Binary Search: Search a sorted array by repeatedly dividing the search interval in half. Begin with an interval covering the whole array. If the value of the search key is less than the item in the middle of the interval, narrow the interval to the lower half. Otherwise narrow it to the upper half. Repeatedly check until the value is found or the interval is empty.
Input/output description
Input:
Size of array: 4
Enter array:10 20 30 40
Enter element to be searched:40
The Output will look like this:
Element is present at index 3
Algorithm and Flowchart:
We basically ignore half of the elements just after one comparison.
Compare x with the middle element.
If x matches with middle element, we return the mid index.
Else If x is greater than the mid element, then x can only lie in right half subarray after the mid element. So we recur for right half.
Else (x is smaller) recur for the left half.

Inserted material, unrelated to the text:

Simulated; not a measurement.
{"formula": "Ba2Pb", "space_group": "Pnma", "property": "Seebeck coefficient against doping and temperature", "of": {"carriers": "holes"}, "method": {"name": "Boltzmann equation at a constant relaxation time, on r²SCAN's bands with spin–orbit coupling", "program": "The DFT code and BoltzTraP2 26.3.1", "known_error": "In our tests on 18 doped crystals with gaps under 1 eV in r²SCAN, it missed 76 measured coefficients by 24 μV/K in the median, and nine in ten by under 100."}, "notes": ["BoltzTraP2 interpolated the bands from 113 k-points that symmetry leaves distinct, and misses further points near the edges by about 3 meV.", "The undoped values hang on the gap, and the coefficient above all on the assumption that electrons and holes have the same relaxation time.", "Each mass is that of one parabolic band with as many holes and the same conductivity or Seebeck coefficient. Those are of the holes alone, and count the undoped crystal's own among them.", "The values without an axis are for grains of all orientations side by side.", "While one sign of carrier conducts, the coefficient depends on how the relaxation time changes with energy, and not on its length. The second set of values has scattering in proportion to the density of states, which in doped crystals missed measurements by more, nearly always falling short, and sometimes had the wrong sign.", "Doping only moves the Fermi level in the static crystal's bands, which is crude at 10²¹ per cm³. Phonon drag and polarons are left out, and whether the crystal can be so doped or so heated isn't calculated.", "The remaining notes are on the crystal's structure and ground state.", "The ground state's two gaps alone don't show whether spin–orbit coupling has inverted the bands.", "Without spin–orbit coupling, the gap in r²SCAN of a compound of Pb, Bi or Po can be far wider than the real one, as it is in PbTe and Bi₂Te₃."], "caution": "Some of these results are doubtful; see the notes after them.", "values": {"net_doping_per_cm3": [1e+18, 1e+19, 1e+20, 1e+21], "seebeck_coefficient_microvolt_per_K": {"300 K": [303, 226, 92, 42], "600 K": [-44, 119, 180, 74], "900 K": [-90, -61, 144, 103]}, "seebeck_coefficient_with_scattering_by_density_of_states_microvolt_per_K": {"300 K": [154, 148, 16, -44], "600 K": [-123, -41, 65, -44], "900 K": [-107, -103, -19, -20]}, "seebeck_coefficient_by_axis_microvolt_per_K": {"a": {"300 K": [280, 252, 139, 61], "600 K": [-16, 169, 241, 95], "900 K": [-67, -28, 200, 118]}, "b": {"300 K": [314, 220, 79, 17], "600 K": [-24, 126, 156, 46], "900 K": [-69, -42, 132, 81]}, "c": {"300 K": [245, 238, 103, 85], "600 K": [-171, 1, 202, 122], "900 K": [-186, -166, 90, 145]}}, "conductivity_over_relaxation_time_1e18_per_ohm_m_s": {"300 K": [0.082, 0.63, 4.3, 17], "600 K": [0.63, 0.66, 2.9, 13], "900 K": [1.9, 1.8, 2.3, 10]}, "conductivity_over_relaxation_time_by_axis_1e18_per_ohm_m_s": {"a": {"300 K": [0.035, 0.26, 2.3, 21], "600 K": [0.36, 0.39, 2.0, 15], "900 K": [1.3, 1.2, 1.8, 11]}, "b": {"300 K": [0.19, 1.5, 9.4, 24], "600 K": [1.2, 1.4, 5.9, 20], "900 K": [3.4, 3.3, 4.2, 16]}, "c": {"300 K": [0.021, 0.15, 1.2, 5.3], "600 K": [0.28, 0.24, 0.85, 4.9], "900 K": [1.1, 0.99, 0.88, 4.1]}}, "undoped_seebeck_coefficient_microvolt_per_K": {"300 K": -43, "600 K": -64, "900 K": -93}, "undoped_seebeck_coefficient_with_scattering_by_density_of_states_microvolt_per_K": {"300 K": -174, "600 K": -129, "900 K": -107}, "undoped_seebeck_coefficient_by_axis_microvolt_per_K": {"a": {"300 K": -124, "600 K": -38, "900 K": -71}, "b": {"300 K": -2, "600 K": -43, "900 K": -71}, "c": {"300 K": -184, "600 K": -186, "900 K": -188}}, "undoped_conductivity_over_relaxation_time_1e18_per_ohm_m_s": {"300 K": 0.052, "600 K": 0.64, "900 K": 1.9}, "undoped_conductivity_over_relaxation_time_by_axis_1e18_per_ohm_m_s": {"a": {"300 K": 0.027, "600 K": 0.37, "900 K": 1.3}, "b": {"300 K": 0.11, "600 K": 1.3, "900 K": 3.4}, "c": {"300 K": 0.018, "600 K": 0.29, "900 K": 1.1}}, "undoped_carriers_of_each_sign_per_cm3": {"300 K": 3.2e+17, "600 K": 6e+18, "900 K": 2.8e+19}, "fermi_level_below_the_valence_band_top_eV": {"300 K": [-0.06, 0.0, 0.1, 0.25], "600 K": [-0.11, -0.07, 0.05, 0.22], "900 K": [-0.14, -0.12, -0.03, 0.17]}, "conductivity_mass_in_electron_masses": {"300 K": [0.42, 0.45, 0.66, 1.7], "600 K": [0.78, 0.79, 0.97, 2.1], "900 K": [1.5, 1.5, 1.6, 2.8]}, "seebeck_mass_in_electron_masses": {"300 K": [0.54, 0.56, 0.7, 1.4], "600 K": [0.8, 0.8, 0.92, 1.3], "900 K": [1.1, 1.1, 1.1, 1.3]}, "highest_power_factor_over_relaxation_time_1e10_W_per_m_K2_s": {"300 K": 4.1, "600 K": 11, "900 K": 13}, "doping_at_that_power_factor_per_cm3": {"300 K": 5e+20, "600 K": 3e+20, "900 K": 5e+20}, "seebeck_coefficient_at_that_power_factor_microvolt_per_K": {"300 K": 61, "600 K": 135, "900 K": 141}, "with_a_coefficient_of_at_least_100_microvolt_per_K": {"highest_power_factor_over_relaxation_time_1e10_W_per_m_K2_s": {"300 K": 3.8}, "doping_at_that_power_factor_per_cm3": {"300 K": 4e+19}, "seebeck_coefficient_at_that_power_factor_microvolt_per_K": {"300 K": 138}}, "gap_of_these_bands_eV": 0.16}, "structure": {"cell": {"a": 8.855, "b": 5.741, "c": 10.702}, "sites": [["Ba", "4c", 0.0184, 0.25, 0.1791], ["Ba", "4c", 0.1547, 0.25, 0.5806], ["Pb", "4c", 0.2491, 0.25, 0.8995]], "relaxed_in": "r²SCAN", "starting_structure": "a calculated one from the Materials Project"}, "ground_state": {"method": "r²SCAN", "program": "dft", "energy_above_hull_meV_per_atom": 0, "magnetic_order": "none"}, "notes_on_the_results": {"notes": ["The undoped crystal's own electrons and holes change the coefficient by 10 μV/K or more up to 10¹⁸ per cm³ at 300 K, up to 10¹⁹ at 600 K and up to 10²⁰ at 900 K, and the second set's often at heavier doping and lower temperature too. Those values, of which some even have their sign reversed, hang on the gap, and on giving electrons and holes the same relaxation time. r²SCAN usually makes a gap too narrow. HSE06 gives these bands a gap of 0.28 eV.", "The bands have a gap of 0.16 eV, against a gap of 0.26 eV without spin–orbit coupling.", "Within 0.3 eV of their top, the valence bands have maxima at Γ (one valley), at a point near k = (0, 0, 0.22) (2 valleys, 0.16 eV lower) and at the zone-boundary point k = (0, 0.5, 0) (one valley, 0.22 eV lower). Here k is in the reciprocal axes of the conventional cell. Valleys with a barrier of under 15 meV between them count as one.", "The highest power factor is sought among the dopings of 10¹⁷ to 10²¹ per cm³ that give the coefficient the carriers' own sign, and leave the Fermi level within 0.5 eV of the gap. At 300 K its coefficient is under 100 μV/K in size, so the carriers' own conduction of heat would leave a poor thermoelectric."]}, "run_times": {"this_property": ["r²SCAN+SOC single point with band energies, 4 runs (12 atoms, 54 k-points): from 51 s (bands at 24 k-points) to 98 s (bands at 56 k-points) on 16 vCPUs (Intel Xeon), summing to 4.7 min.", "BoltzTraP2, band interpolation and Boltzmann transport (12 atoms, 16 bands, 113 irreducible k-points): 9 s on 4 vCPUs (AMD EPYC).", "BoltzTraP2, band interpolation and search for valleys (12 atoms, 16 bands, 113 irreducible k-points): 5 s on 4 vCPUs (AMD EPYC).", "Together these used 76 vCPU-minutes."]}}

The Flowchart can be seen in the first attached image below:
Program listing:
// C++ program to implement recursive Binary Search
#include <bits/stdc++.h>
using namespace std;
// A recursive binary search function. It returns
// location of x in given array arr[l..r] is present,
// otherwise -1
int binarySearch(int arr[], int l, int r, int x)
{
if (r >= l) {
int mid = l + (r - l) / 2;
// If the element is present at the middle
// itself
if (arr[mid] == x)
return mid;
// If element is smaller than mid, then
// it can only be present in left subarray
if (arr[mid] > x)
return binarySearch(arr, l, mid - 1, x);
// Else the element can only be present
// in right subarray
return binarySearch(arr, mid + 1, r, x);
}
// We reach here when element is not
// present in array
return -1;
}
int main(void)
{ int n,x;
cout<<"Size of array:\n";
cin >> n;
int arr[n];
cout<<"Enter array:\n";
for (int i = 0; i < n; ++i)
{ cin >> arr[i]; }
cout<<"Enter element to be searched:\n";
cin>>x;
int result = binarySearch(arr, 0, n - 1, x);
(result == -1) ? cout << "Element is not present in array"
: cout << "Element is present at index " << result;
return 0;
}
The Sample test run of the program can be seen in the second attached image below.
Time(sec) :
0
Memory(MB) :
3.3752604177856
The Output:
Size of array:4
Enter array:10 20 30 40
Enter element to be searched:40
Element is present at index 3
Conclusions:
Time Complexity:
The time complexity of Binary Search can be written as
T(n) = T(n/2) + c
The above recurrence can be solved either using Recurrence T ree method or Master method. It falls in case II of Master Method and solution of the recurrence is Theta(Logn).
Auxiliary Space: O(1) in case of iterative implementation. In case of recursive implementation, O(Logn) recursion call stack space.